Lowering the hydrogen desorption temperature of NH3BH3 through B-group substitutions

TL;DR

This study uses ab initio calculations to explore novel substitutions in NH3BH3, aiming to lower its hydrogen desorption temperature by replacing hydride hydrogens with more electronegative elements, notably finding Cu as a promising candidate.

Contribution

It introduces a new substitution strategy targeting hydride hydrogens with electronegative elements, expanding beyond previous approaches focused on NH3 group substitutions.

Findings

Cu substitution lowers hydrogen release barrier by ~37%

Different substituents variably affect desorption temperature

Cu significantly influences hydrogen desorption temperature

Abstract

We present ab initio results for substitutions in the promising hydrogen-storage material NH3BH3 to lower its hydrogen desorption temperature.
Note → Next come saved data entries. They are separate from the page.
Estimates, from a fitted model

# ML-estimated Debye characteristic temperature [kelvins]; ML-estimated formation enthalpy [eV/atom]
VCuTe₄ is 189 -0.28
Gd₂Co₉Cu₃ is 342 -0.12
Mg2Te4CoO10Cl2 is 291 -1.58
Ti₅Si₂Al is 556 -0.66
Sr₂Zn₂CdP₂O₂ is 305 -1.48
SrZnSn is 262 -0.52
RuSb₂.₉₇As₀.₀₃ is 262 -0.22
HoZn₃Co₂ (P6/mmm) is 321 -0.30
Fe₀.₀₄Co₀.₉₆S₁.₃₃ is 434 -0.53
Sb₃Ge₇ is 259 0.03
Cu₂Sn₀.₄₇Si₀.₅₃S₃ is 312 -0.50
B₄CBr₆O is 153 -0.52
Sr₀.₉₄Eu₀.₀₆RuO₃ is 411 -2.08
GaCoW is 352 -0.14
BaNi₁₃ is 379 -0.04
LaNi₂P₁.₆₅Ge₀.₃₅ is 405 -0.98
Os2P (P4/nmm) is 363 -0.15
Sr10YbHg2Sb2P16 is 269 -0.95
RbDyMgTe₃ is 161 -1.39
OIr₃ is 311 -0.01
SbAu2 is 166 -0.02
BaAuN₃ is 206 -0.14
Ca₃ErBe₆As₆P is 402 -0.81
LaNi₅Rh₂ is 355 -0.28
MgZrO₃ is 624 -3.52
CsTbH₂SC₂O₉ is 286 -1.95
Tl₂Bi is 92.2 -0.03
BaIn2Pt2 is 181 -0.71
BaP₃Pd is 297 -0.81
Nb₀.₈₆Mn₂.₁₄ is 413 -0.14
Nd₂.₂₅Pr₀.₇₅InC is 243 -0.51
KNi₂Sb₂ is 187 -0.35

ordered Cd0.5Zn0.5Se in I-42d, lithium-on-zinc substitution | ML-HSE06 (remark: further charges may be stable) | trap level Et − Ev (0/-) 0.04 eV
ordered AgIn0.5Ga0.5O2 in P-3m1, silver-on-indium antisite | ML-r2SCAN with HSE06 band edges (remark: further charges may be stable) | trap level Et − Ev (0/-) 1.56 eV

Learned estimates of DFT results for real and hypothetical materials (not first-principles results):

1. intermetallic Ca3AgNi3 (Imm2, no. 44): ML-r²SCAN reflectance (650 nm) 53.4 %
2. Y2Sc16Al11Ir19Au10 (Pn-3m): ML-r²SCAN largest atomic moment 0.138 μB
3. As3HMnO10Rb (C2, no. 5): ML-r2SCAN+U shifted to the HSE06 gap birefringence at long wavelengths 0.084
4. Cu42GaIn6Rh7Zn8 (P3m1, no. 156): ML-r²SCAN spin polarisation of current 15 %
5. P42/mnm TaO2(100) on P2/c NiWO4(120): ML-r2SCAN+rVV10 with HSE06 band edges (remark: this method failed a lab check) hole barrier 3.34 eV
6. CaGa2O7P2 (R32, no. 155): ML-r²SCAN largest thickness coupling k2 0.12 %
7. Rb2PdSe2 (Immm), at 300 K: ML-r2SCAN+rVV10 median free path (heat carriers) 16.6 nm
8. C12H12FeN6 (P21/c): ML-r2SCAN+rVV10 shifted to the HSE06 gap estimated onset above band gap 0.056 eV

Substitutions have already been investigated with significant success recently, but in all cases a less electronegative element is substituted for the protic hydrogen in the NH3 group of NH3BH3. We propose a different route, substituting th ehydridic hydrogen in the BH3 group with a more electronegative element. To keep the gravimetric density high, we focus on the second period elements C, N, O, and F, all with higher electronegativity compared to H. In addition, we investigate Cu and S as possible substitutions. Our main results include Bader charge analyses, hydrogen binding energies, and kinetic barriers for the hydrogen release reaction in the gas phase as well as in the solid. While the different substituents show varying effects on the kinetic barrier and thus desorption temperature - some overshoot our goal while others have little effect - we identify Cu as a very promising substituent, which lowers the reaction barrier by approximately 37% compared to NH3BH3 and thus significantly influences the hydrogen desorption temperature.